Oct 152007
The one thing I find most infuriating in debates about anthropogenic warming is the inevitable point in the conversation when the denialist states that we shouldn’t do anything because we aren’t really sure that humans cause global warming. If you point out to him that the vast majority of scientists believe the evidence supports this conclusion, he will either point out that scientists 30 years ago were wrong about something relating to climate (the “global cooling” gambit), or that people have been wrong about things before (“everyone believed the earth was flat”). Both these points are irrelevant: forecasting technology has improved vastly, and it was not scientists who believed the earth was flat (most educated people knew it to be a sphere), but backwards hicks like himself. But there’s a more important point to be made: when it comes to policy decisions, it doesn’t matter whether we cause global warming or not.

In the first case, most of the things we need to do about climate change are just plain good ideas, whether the earth is warming or not. We need more efficient ways to grow and transport our food. We need to end our dependence on the finite resource of fossil fuels. We need to make our cities better filters of their own pollution. We need better water management. We need to end suburban sprawl. We need to control the global population of human beings. It doesn’t matter whether our planet is warming, cooling, or staying the same: almost all mitigation policies make sense in any context. For policymakers to sit on their hands and ignore these steps is inexcusable, regardless of their belief in anthropogenic warming.

When it comes to emissions caps, however, the typical denialist will draw his line in the sand. Why ruin the economy if we aren’t sure that warming is our fault? Leaving aside the fact that economic forecasts are at least as unreliable as climactic ones (and therefore just as bad a reason to make decisions), there is a very good reason to alter our policies to eliminate emissions of all kinds. This is the law of prudence: If you don’t know how it works, don’t mess with it, especially if you’re stuck with it.

You don’t try to jack around in the engine before you board your passenger flight to Miami. You don’t screw with the wheels before you get into a roller coaster. Why not? Because you don’t know how it works, and once you get on that thing you can’t get off. The same principle applies here. We’re stuck on this planet; we can’t leave and start over. If we ruin it, we will all die. Thus, if you truly believe that our best scientists really don’t know enough about this planet to say how its climate system works, then your only rational choice is to minimize our impact on that system.

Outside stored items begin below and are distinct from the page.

DFT results

Compound & Symmetry & Case & Method & Result \\
\hline
Ga$_3$AlPBi$_3$ & Amm2, orthorhombic & - & GGA-PBEsol & mean density of states in a window of roughly ±0.2 eV centred on E$_F$ 0.126 states/eV per atom; Voigt–Reuss–Hill shear modulus 21.73 GPa; aggregate Young's modulus Y (VRH) 56.54 GPa; VRH Poisson's ratio 0.301; longitudinal wave velocity of the polycrystalline aggregate 3.432 km/s; speed of sound (shear waves, polycrystal) 1.832 km/s \\
MoAl$_2$ & P2/m, monoclinic & - & HSE03 & mean density of states in a window of roughly ±0.2 eV centred on E$_F$ 0.587 states/eV per atom \\
LaScSe$_2$ & P4/mmm, tetragonal & using the YScSe$_2$ cell parameters & MS-B86bl & mean density of states in a window of roughly ±0.2 eV centred on E$_F$ 0.597 states/eV per atom; mean Fermi speed 6.225 10⁵ m/s \\
Ta$_2$Se & P4/nmm, tetragonal & - & GGA-PBEsol & mean density of states in a window of roughly ±0.2 eV centred on E$_F$ 0.654 states/eV per atom; unscreened plasma energy averaged over polarisation directions 2.897 eV; Drude ħω_p (ab-plane component) 3.121 eV; c-axis Drude plasma frequency 2.387 eV; product of resistivity and electron mean free path, averaged over directions 18.30 10⁻¹⁶ Ω m²; basal-plane ρλ 16.09 10⁻¹⁶ Ω m² \\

Denialists love to argue that we’re uncertain about climate change as if ignorance is a reason for inaction, but this does not follow. Inaction is a decision, and it is the wrong decision to make when faced with uncertainty. When ignorant of an essential system’s mechanics, we do not want to damage it, and that means not screwing with it. The reduction of all forms of pollution (including carbon) as rapidly as possible is the best decision we can make if we’re unsure of what’s going on with our environment. If, as is the case, we suspect or believe that our actions are outright harmful, then elimination of emissions is the only reasonable option.

You’ll hear the uncertainty argument again; in fact, you’ve probably already heard it once today if you’ve had a discussion about Gore’s Nobel Prize or the environment generally. Uncertainty is always used as an justification for inaction, but it actually supports the opposite.